How to use transformed parameters in pytorch model (Module)?

adamr · August 16, 2020, 9:48am

(This question is also posted on https://datascience.stackexchange.com/q/80352/60226. With permission, I will propagate here any answers I would get there).

Sometimes we might want to limit the domain of the parameter from the whole real, to e.g. positive reals. It may be accomplished by using a transform like

par -> par**2 + epsilon

where epsilon is a constant governing how close to zero the value can land during the training process.

(Similarly, one can use torch.sigmoid function to the domain of the parameter from both ends.)

The problem is that from the code logic, the concept of transformed parameter belongs to a definition (initialization) of that parameter, whereas the actual function that does the transform must be called in the forward overload, otherwise we will get

RuntimeError: Trying to backward through the graph a second time, but the saved intermediate results have already been freed. Specify retain_graph=True when calling backward the first time.

when calling the forward for the second time. E.g.

class GenericModule(torch.nn.Module):
    def __init__(self, weight):
        super(GenericModule, self).__init__()
        self.weight = weight
            
    def forward(self,X):
        return X * self.weight

class SpecificModule1(torch.nn.Module):
    def __init__(self):
        super(SpecificModule1, self).__init__()
        epsilon = 0.001
        self.specific_coef = torch.nn.Parameter(torch.Tensor([0.]))
        self.worker = GenericModule(self.specific_coef**2 + epsilon)
    def forward(self,X):
        return self.worker(X)

>>> model = SpecificModule1()
>>> list(model.named_parameters())
[('specific_coef',
  Parameter containing:
  tensor([0.], requires_grad=True))]
>>> X = 1.
>>> optim = torch.optim.RMSprop(model.parameters())
>>> loss=model(X)
>>> loss.backward()
>>> loss=model(X)
>>> loss.backward()
---------------------------------------------------------------------------
RuntimeError                              Traceback (most recent call last)
<ipython-input-114-52a0569421b1> in <module>
----> 1 loss.backward()

~/venv/lib/python3.8/site-packages/torch/tensor.py in backward(self, gradient, retain_graph, create_graph)
    183                 products. Defaults to ``False``.
    184         """
--> 185         torch.autograd.backward(self, gradient, retain_graph, create_graph)
    186 
    187     def register_hook(self, hook):

~/venv/lib/python3.8/site-packages/torch/autograd/__init__.py in backward(tensors, grad_tensors, retain_graph, create_graph, grad_variables)
    123         retain_graph = create_graph
    124 
--> 125     Variable._execution_engine.run_backward(
    126         tensors, grad_tensors, retain_graph, create_graph,
    127         allow_unreachable=True)  # allow_unreachable flag

RuntimeError: Trying to backward through the graph a second time, but the saved intermediate results have already been freed. Specify retain_graph=True when calling backward the first time.

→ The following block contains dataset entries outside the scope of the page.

# Simulated properties of Cs15Na3Nb2V2AsPO24, polymorph F2 (part 8 of 8)

The nominal charges in Cs15Na3Nb2V2AsPO24 are Cs +1, Na +1, Nb +5, V +5, As +5, P +5 and O -2. A structure search gave the polymorphs and their orderings their names. “The learned potential” is the interatomic potential of that search. PET-MAD and PET-OMat are open learned potentials, and are named wherever they're used. These logs supplement a report on the compound, whose other calculations supply the inputs that aren't derived here.

F2-5, an ordering of polymorph F2, as relaxed in r²SCAN+rVV10 with no U, in fractional coordinates:
P1; a 8.432, b 8.714, c 14.267, α 89.4, β 74.4, γ 88.4
Cs 0.495 0.725 0.542
Cs 0.331 0.230 0.861
Cs 0.670 0.267 0.158
Cs 0.488 0.247 0.514
Cs 0.334 0.764 0.832
Cs 0.377 0.542 0.332
Cs 0.705 0.452 0.725
Cs 0.953 0.544 0.970
Cs 0.006 0.269 0.459
Cs 0.168 0.739 0.159
Cs 0.985 0.750 0.495
Cs 0.159 0.277 0.156
Cs 0.771 0.990 0.328
Cs 0.110 0.017 0.672
Cs 0.558 0.943 0.017
Na 0.690 0.723 0.182
Na 0.821 0.800 0.808
Na 0.842 0.192 0.871
Nb 0.159 0.488 0.685
Nb 0.319 0.004 0.332
V 0.997 0.003 0.005
V 0.520 0.515 0.990
As 0.659 0.987 0.678
P 0.844 0.517 0.304
O 0.011 0.530 0.328
O 0.369 0.475 0.701
O 0.531 0.567 0.104
O 0.764 0.363 0.344
O 0.033 0.332 0.756
O 0.319 0.517 0.987
O 0.063 0.676 0.728
O 0.967 0.198 0.003
O 0.727 0.655 0.347
O 0.182 0.475 0.552
O 0.955 0.933 0.902
O 0.875 0.522 0.191
O 0.310 0.944 0.459
O 0.779 0.063 0.573
O 0.198 0.967 0.004
O 0.112 0.984 0.314
O 0.457 0.021 0.682
O 0.867 0.923 0.107
O 0.697 0.794 0.678
O 0.627 0.646 0.907
O 0.370 0.210 0.319
O 0.703 0.059 0.778
O 0.606 0.335 0.960
O 0.470 0.888 0.241
Cs has 5 to 9 O at 2.82–3.61 Å (uncounted ones from 3.44); Na has 5 O at 2.29–2.53 Å; Nb has 4 O at 1.85–1.86 Å; V has 4 O at 1.71–1.72 Å; As has 4 O at 1.70–1.71 Å; P has 4 O at 1.55–1.56 Å.
By those neighbours, the Cs polyhedra share corners, edges and faces with one another and form a three-dimensional network; the Na polyhedra share edges with one another and form isolated groups; no two Nb share an anion; no two V share an anion; no two As share an anion; no two P share an anion. All the bonds between cations and anions together form a three-dimensional network.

The usual way of dealing with such a situation is to hardwire the transformation into the forward function of GenericModule. Unfortunately, this has two problems.

Hardwiring the transform into the child’s forward function is against DRY (Don’t Repeat Yourself) principle, because you may have to additionally spawn GenericModuleWithRightBoundedPar that will not be able to reuse the code in the GenericModule.
This will ban you from sharing (or just forwarding of) this transformed parameter with another module, child of GenericModule, unless you pass the transformed parameter in the forward method in GenericModule to its child - which is very awkward indeed because the child must be aware beforehand, that the parameter it uses may be transformed, so it accepts it as a parameter in its forward method rather than initialize it in the constructor following typical design patterns of writing Modules.

The questions:

Did I miss some simple solution of this problem?
Is this problem already solved by someone, so I can just import his library that derives his own classes from torch.nn.Parameter and torch.nn.Module, which supports transformed parameters?